Haydn - The Paris Symphonies
Orchestre des Arts Florissants
Cyril POULET, cello
« The perfumed and distinguished Haydn [of William Christie] is an enchantement » Jérémie Bigorne – Classica
In the 1780s, Paris was undoubtedly considered the European epicenter of instrumental performance. One concert series played an essential part in this reputation, and the reverence for the internationally famous Concerts Spirituels was in no small part due to the fact that it was one of the most prestigious venues for the talents of Europe’s formost virtuoso performers.
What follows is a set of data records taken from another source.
Relaxed structures from a DFT study of these cases:
- (cyclopentadienyl)tris(dimethylamido)hafnium adsorbed on a full inhibitor layer of 1-hexyne (bound by BuCCH → C6H9* + ½ H2; 5.4 per nm²) on bare W(110)
- the reaction HfCp(NMe2)3 → C11H22HfN3* + H* (by C-H scission; HfCp(NMe2)3 = (cyclopentadienyl)tris(dimethylamido)hafnium) at a full inhibitor layer of 1-hexyne (bound by BuCCH → C6H9* + ½ H2; 5.4 per nm²) on bare W(110)
- the reaction HfCp(NMe2)3 → Hf(C5H5)(NMe2)2* + NMe2* (HfCp(NMe2)3 = (cyclopentadienyl)tris(dimethylamido)hafnium) at a full inhibitor layer of 1-hexyne (bound by BuCCH → C6H9* + ½ H2; 5.4 per nm²) on bare W(110)
- (cyclopentadienyl)tris(dimethylamido)hafnium adsorbed on a full inhibitor layer of 1-hexyne (bound by BuCCH → C6H9* + ½ H2; 5.4 per nm²), less one molecule per cell, on bare W(110)
- the reaction HfCp(NMe2)3 → C11H22HfN3* + H* (by C-H scission; HfCp(NMe2)3 = (cyclopentadienyl)tris(dimethylamido)hafnium) at a full inhibitor layer of 1-hexyne (bound by BuCCH → C6H9* + ½ H2; 5.4 per nm²), less one molecule per cell, on bare W(110)
- the reaction HfCp(NMe2)3 → Hf(C5H5)(NMe2)2* + NMe2* (HfCp(NMe2)3 = (cyclopentadienyl)tris(dimethylamido)hafnium) at a full inhibitor layer of 1-hexyne (bound by BuCCH → C6H9* + ½ H2; 5.4 per nm²), less one molecule per cell, on bare W(110)

They can include metastable forms and reference structures, such as a clean host or a free molecule. Learned potentials proposed many of the starting structures, and made any amorphous part.

A slab (C42H63W84), relaxed in r2SCAN+rVV10 with the first 42 atoms held:
189
Lattice="12.9382 0 0 -5.9863 11.47 0 0 0 27.5" pbc="T T F"
W 3.862 0.273 6
W 11.586 0.819 6
W 6.373 1.365 6
W 1.159 1.912 6
W 8.883 2.458 6
W 3.669 3.004 6
W -1.545 3.55 6
W 6.179 4.096 6
W 0.965 4.643 6
W 8.69 5.189 6
W 3.476 5.735 6
W -1.738 6.281 6
W 5.986 6.827 6
W 0.772 7.374 6
W 8.497 7.92 6
W 3.283 8.466 6
W -1.931 9.012 6
W 5.793 9.558 6
W 0.579 10.104 6
W -4.635 10.651 6
W 3.09 11.197 6
W 0 0 8.235
W 7.724 0.546 8.235
W 2.51 1.092 8.235
W 10.235 1.639 8.235
W 5.021 2.185 8.235
W -0.193 2.731 8.235
W 7.531 3.277 8.235
W 2.317 3.823 8.235
W 10.042 4.37 8.235
W 4.828 4.916 8.235
W -0.386 5.462 8.235
W 7.338 6.008 8.235
W 2.124 6.554 8.235
W -3.09 7.101 8.235
W 4.635 7.647 8.235
W -0.579 8.193 8.235
W 7.145 8.739 8.235
W 1.931 9.285 8.235
W -3.283 9.832 8.235
W 4.441 10.378 8.235
W -0.772 10.924 8.235
W 3.856 0.28 10.415
W 11.601 0.81 10.445
W 5.779 9.566 10.441
W 6.378 1.375 10.507
W 1.159 1.907 10.468
W 8.89 2.46 10.476
W 3.662 3.002 10.479
W -1.543 3.549 10.466
W 6.174 4.102 10.482
W 0.98 4.634 10.455
W 3.466 5.753 10.453
W -1.726 6.275 10.481
W 5.996 6.814 10.457
W 0.781 7.383 10.512
W 8.485 7.919 10.463
W 3.287 8.472 10.463
W -1.943 8.997 10.5
W 0.563 10.109 10.47
W -4.632 10.648 10.478
W 3.08 11.188 10.499
W 8.692 5.191 10.561
W 2.53 1.078 12.648
W 10.237 1.6 12.635
W -0.161 2.737 12.634
W 2.305 3.856 12.639
W 4.802 4.878 12.649
W 4.63 7.651 12.607
W 7.137 8.751 12.619
W -3.296 9.857 12.625
W -0.812 10.897 12.643
W 4.993 2.135 12.685
W -0.363 5.482 12.678
W 2.151 6.535 12.662
W 1.928 9.278 12.74
W 4.509 10.387 12.684
W 6.934 11.468 12.688
W 7.684 0.492 12.752
W 7.553 3.272 12.817
W 10.097 4.279 12.75
W 7.232 6.017 12.768
W -3.079 7.092 12.786
W -0.602 8.159 12.776
C 0.808 1.317 13.97
C 8.586 1.77 13.98
C 5.698 3.445 14.004
C -2.053 5.607 13.998
C 8.046 7.37 13.999
C 3.732 9.055 13.985
C 0.152 9.525 14.008
C 1.549 2.495 14.19
C 3.037 7.846 14.213
C -4.179 8.564 14.182
C 9.328 2.921 14.301
C 6.375 4.648 14.303
C -1.357 6.781 14.331
C 0.779 10.744 14.315
H 6.966 10.054 15.322
H -3.398 10.235 15.299
H 2.636 3.885 15.419
C 2.008 2.99 15.546
H 2.108 6.391 15.513
C -3.969 9.311 15.49
C 2.818 7.23 15.586
H 6.954 0.908 15.668
C 9.705 3.237 15.744
C 0.803 11.304 15.732
H 10.796 3.144 15.812
C 6.575 5.096 15.752
H 6.436 6.18 15.804
C -1.144 7.177 15.788
H 9.493 4.287 15.948
H 3.773 6.785 15.898
H -1.215 8.262 15.86
H -1.329 11.423 15.935
H 2.675 2.226 15.972
H 7.621 4.922 16.026
H 0.25 4.102 16.09
H -0.108 6.931 16.05
C 7.626 9.674 16.116
H -3.361 8.714 16.174
H 1.395 8.666 16.297
H 1.667 10.888 16.264
H -3.123 6.577 16.412
H 9.223 1.298 16.54
C 0.878 3.307 16.517
H 7.145 8.76 16.489
C -0.474 11.06 16.523
H 0.232 2.427 16.628
H 5.718 3.321 16.627
H 4.621 4.682 16.569
C 2.338 8.223 16.633
H 3.064 9.044 16.693
H -0.636 9.986 16.674
H 1.287 0.132 16.808
C 9.051 2.351 16.791
H 7.964 2.497 16.775
C 5.666 4.408 16.763
C -2.092 6.53 16.791
H 11.729 0.086 16.864
H -1.86 5.465 16.893
C -5.226 10.727 17.21
H 5.74 1.363 17.704
H 2.111 4.584 17.717
C 6.329 11.148 17.694
C 5.546 0.297 17.871
C 1.431 3.738 17.87
H 1.42 6.775 17.929
C 2.145 7.594 18.005
H -2.259 8.276 18.029
H -4.624 10.359 18.048
H 3.406 0.539 18.109
H 5.777 10.295 18.099
H 10.666 2.464 18.193
C 9.584 2.637 18.187
C 6.049 4.776 18.191
C -2.019 7.212 18.152
H 2.048 2.929 18.278
H 6.058 5.869 18.294
H 3.086 7.136 18.335
H 9.445 3.7 18.417
H 7.079 4.449 18.376
H 12.375 0.439 18.476
H -0.278 4.924 18.483
H -0.987 7.184 18.52
H 0.409 11.397 18.455
C 4.256 0.13 18.661
H 0.708 9.039 18.737
H 8.956 6.575 18.809
H -1.94 10.543 18.848
C 0.354 4.122 18.874
H 9.055 0.721 19.046
C 1.664 8.603 19.039
H 5.076 3.084 19.136
H -0.296 3.273 19.097
H 4.103 4.551 19.123
H 2.379 9.423 19.149
C 5.121 4.171 19.235
C -2.954 6.593 19.18
C 8.917 1.785 19.257
H 7.841 1.975 19.293
H -2.665 5.562 19.401
H 4.303 0.634 19.628
H 0.787 4.467 19.815
H 1.526 8.145 20.021
H -2.947 7.148 20.12
H 9.326 1.986 20.249
H 5.455 4.399 20.249

A slab (C53H86HfN3W84, net moment 0.7 μB), relaxed in r2SCAN+rVV10 with the first 42 atoms held:
227
Lattice="12.9382 0 0 -5.9863 11.47 0 0 0 32.5" pbc="T T F"
W 3.862 0.273 6
W 11.586 0.819 6
W 6.373 1.365 6
W 1.159 1.912 6
W 8.883 2.458 6
W 3.669 3.004 6
W -1.545 3.55 6
W 6.179 4.096 6
W 0.965 4.643 6
W 8.69 5.189 6
W 3.476 5.735 6
W -1.738 6.281 6
W 5.986 6.827 6
W 0.772 7.374 6
W 8.497 7.92 6
W 3.283 8.466 6
W -1.931 9.012 6
W 5.793 9.558 6
W 0.579 10.104 6
W -4.635 10.651 6
W 3.09 11.197 6
W 0 0 8.235
W 7.724 0.546 8.235
W 2.51 1.092 8.235
W 10.235 1.639 8.235
W 5.021 2.185 8.235
W -0.193 2.731 8.235
W 7.531 3.277 8.235
W 2.317 3.823 8.235
W 10.042 4.37 8.235
W 4.828 4.916 8.235
W -0.386 5.462 8.235
W 7.338 6.008 8.235
W 2.124 6.554 8.235
W -3.09 7.101 8.235
W 4.635 7.647 8.235
W -0.579 8.193 8.235
W 7.145 8.739 8.235
W 1.931 9.285 8.235
W -3.283 9.832 8.235
W 4.441 10.378 8.235
W -0.772 10.924 8.235
W 3.856 0.28 10.416
W 0.981 4.635 10.449
W 3.465 5.755 10.45
W 5.775 9.565 10.448
W 11.602 0.809 10.456
W 6.379 1.378 10.508
W 1.161 1.906 10.467
W 8.89 2.457 10.48
W 3.663 3.003 10.475
W -1.542 3.548 10.463
W 6.174 4.103 10.477
W -1.726 6.276 10.475
W 5.998 6.813 10.457
W 0.779 7.385 10.511
W 8.486 7.923 10.464
W 3.286 8.472 10.463
W -1.94 8.998 10.497
W 0.561 10.109 10.471
W -4.632 10.65 10.477
W 3.082 11.184 10.512
W 8.692 5.189 10.557
W 2.519 1.101 12.648
W -0.15 2.75 12.626
W 2.308 3.867 12.634
W 4.802 4.879 12.637
W 4.627 7.658 12.61
W 7.132 8.736 12.631
W -3.295 9.877 12.614
W -0.798 10.902 12.643
W 0.002 0 12.714
W 10.238 1.629 12.651
W 4.994 2.143 12.683
W 10.096 4.272 12.739
W -0.364 5.481 12.67
W 2.146 6.534 12.655
W 1.929 9.279 12.743
W 4.518 10.38 12.716
W 7.687 0.498 12.75
W 7.555 3.271 12.811
W 7.242 6.012 12.769
W -3.071 7.071 12.762
W -0.608 8.159 12.779
H 11.289 0.169 13.841
C 0.824 1.34 13.979
C 8.575 1.771 14.002
C 5.7 3.453 14.006
C -2.055 5.611 13.981
C 8.059 7.362 14.023
C 3.721 9.035 13.997
C 0.144 9.527 14.015
C -4.137 8.542 14.118
C 1.552 2.526 14.2
C 3.019 7.831 14.214
C 9.286 2.944 14.313
C 6.35 4.672 14.304
C -1.346 6.774 14.333
C 0.794 10.735 14.315
H -3.124 10.31 14.812
C -3.604 9.382 15.239
H 2.476 3.993 15.468
H 2.12 6.32 15.462
C 1.923 3.049 15.57
C 2.783 7.193 15.572
H 7.067 0.879 15.661
C 9.564 3.37 15.747
C 6.44 5.184 15.744
H 6.271 6.265 15.729
H -2.772 8.883 15.736
H 7.437 10.272 15.715
C 0.92 11.275 15.731
H 9.451 4.453 15.802
C -1.089 7.077 15.805
H 3.747 6.792 15.917
H -0.871 8.14 15.914
H 2.628 2.345 16.033
H 10.625 3.175 15.95
H 0.061 4.023 16.006
H 7.464 5.057 16.112
H -0.163 6.556 16.081
H 4.821 0.002 16.213
H 1.278 8.565 16.241
C -4.639 9.849 16.245
H 1.834 10.86 16.177
H 4.436 4.65 16.326
H -3.185 6.856 16.318
H 0.126 2.345 16.522
C 0.715 3.27 16.471
H 2.242 0.284 16.58
H 7.647 2.853 16.572
C 2.208 8.133 16.618
H 5.625 3.447 16.746
C 5.456 4.53 16.707
C -0.26 11.048 16.667
H 8.873 1.64 16.847
C 8.705 2.72 16.823
C -2.203 6.667 16.771
H 2.898 8.973 16.76
H 7.941 8.973 16.802
H -0.453 9.978 16.816
H -2.162 5.589 16.949
H 4.335 11.233 17.137
H 5.45 9.379 17.167
C -4.025 10.878 17.178
H -3.092 10.477 17.585
H 6.221 1.315 17.804
H 1.806 4.573 17.766
H 1.185 6.66 17.798
H 0.113 0.244 17.928
C 1.132 3.716 17.863
C 1.948 7.433 17.944
H -2.117 8.495 17.889
C 6.021 0.257 18.001
H 8.872 4.43 18.098
C 5.56 5.128 18.105
H 5.306 6.193 18.054
C -2.096 7.418 18.094
C 8.994 3.345 18.183
H 4.509 8.323 18.232
C 5.261 9.117 18.211
C 4.32 11.285 18.223
H 1.724 2.921 18.333
H -0.591 4.938 18.341
H 2.853 6.896 18.263
C -4.935 11.305 18.312
H 10.051 3.189 18.431
H 6.605 5.089 18.436
H 0.974 11.318 18.396
H -1.118 7.222 18.548
H 8.751 7.219 18.642
H 6.182 8.72 18.642
H 4.014 0.641 18.726
H 9.943 0.712 18.706
H 0.59 8.916 18.74
H -0.745 3.261 18.843
C -0.039 4.091 18.757
H 1.526 0.598 18.935
H 3.611 4.581 18.882
C 1.505 8.395 19.033
N 4.8 10.284 18.964
H -5.187 10.459 18.96
C 4.93 0.145 19.055
H 7.06 3.022 19.112
H 4.842 3.352 19.127
C 4.665 4.432 19.122
C -3.197 7.074 19.088
H 2.271 9.15 19.218
C 8.115 2.835 19.316
H -1.303 10.57 19.27
H -3.13 6.032 19.41
H 8.218 1.755 19.451
H 0.284 4.361 19.765
H -0.508 1.318 19.868
H 5.241 0.613 19.994
H -3.135 7.703 19.98
H 1.311 7.879 19.978
H 4.833 4.8 20.137
H 8.358 3.324 20.264
H 6.002 6.953 20.335
H 4.431 7.723 20.599
H 2.299 11.416 20.642
C 12.156 1.006 20.862
H 10.095 1.827 21.082
C 5.388 7.475 21.08
H 1.116 10.204 21.108
Hf 4.958 10.287 21.11
C 10.918 1.265 21.501
C 2.012 10.737 21.453
H -4.986 11.337 21.53
H 7.967 7.783 21.567
N 6.058 8.669 21.584
C 0.009 0.239 21.741
N 3.086 9.82 21.769
H 5.164 6.769 21.892
C 7.293 8.322 22.247
H 1.722 11.353 22.319
H 1.848 8.255 22.45
H 7.809 9.213 22.599
C 10.948 0.659 22.781
C 2.693 8.874 22.786
C 12.2 0.018 22.925
H 3.52 8.209 23.039
H 7.11 7.665 23.109
H 10.149 0.667 23.507
H 2.373 9.379 23.712
H 6.534 10.918 23.784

During the 1780s, it became almost unthinkable for the organisers of the Concerts Spirituels to start each half of a concert with anything other than a symphony by Joseph Haydn, and the particular affinity for his works continued into the second decade of the 19th century largely overshadowing the place of popular contemporaries at the time such as Mozart or even the early symphonies of Beethoven. The group of six « Paris » symphonies written by Haydn between 1785 and 1786 for the maçonic organisation Les Concerts de la loge Olympique which housed one of Europe’s best orchestras of the time, quickly gained favour with the Parisian public. Revived all over Europe, they became the veritable summit of the classic Viennese symphony.
The style of the Paris Symphonies is very personal, mixing depth and fantasy, solemnity and humour. Four of them were given nicknames bearing witness to their popularity – « La Poule » (“The Hen”) with its first movement theme on a single high staccato note from the flute, and « L’Ours » (“The Bear”) with its clumsy motif for the lower strings in the finale both seem endearingly to imitate the animals which lent their names to the works.
William Christie and the orchestra of Les Arts Florissants will join with virtuoso instrumental soloists to perform all six symphonies and some concerti over the course of three programmes for a major three-season project.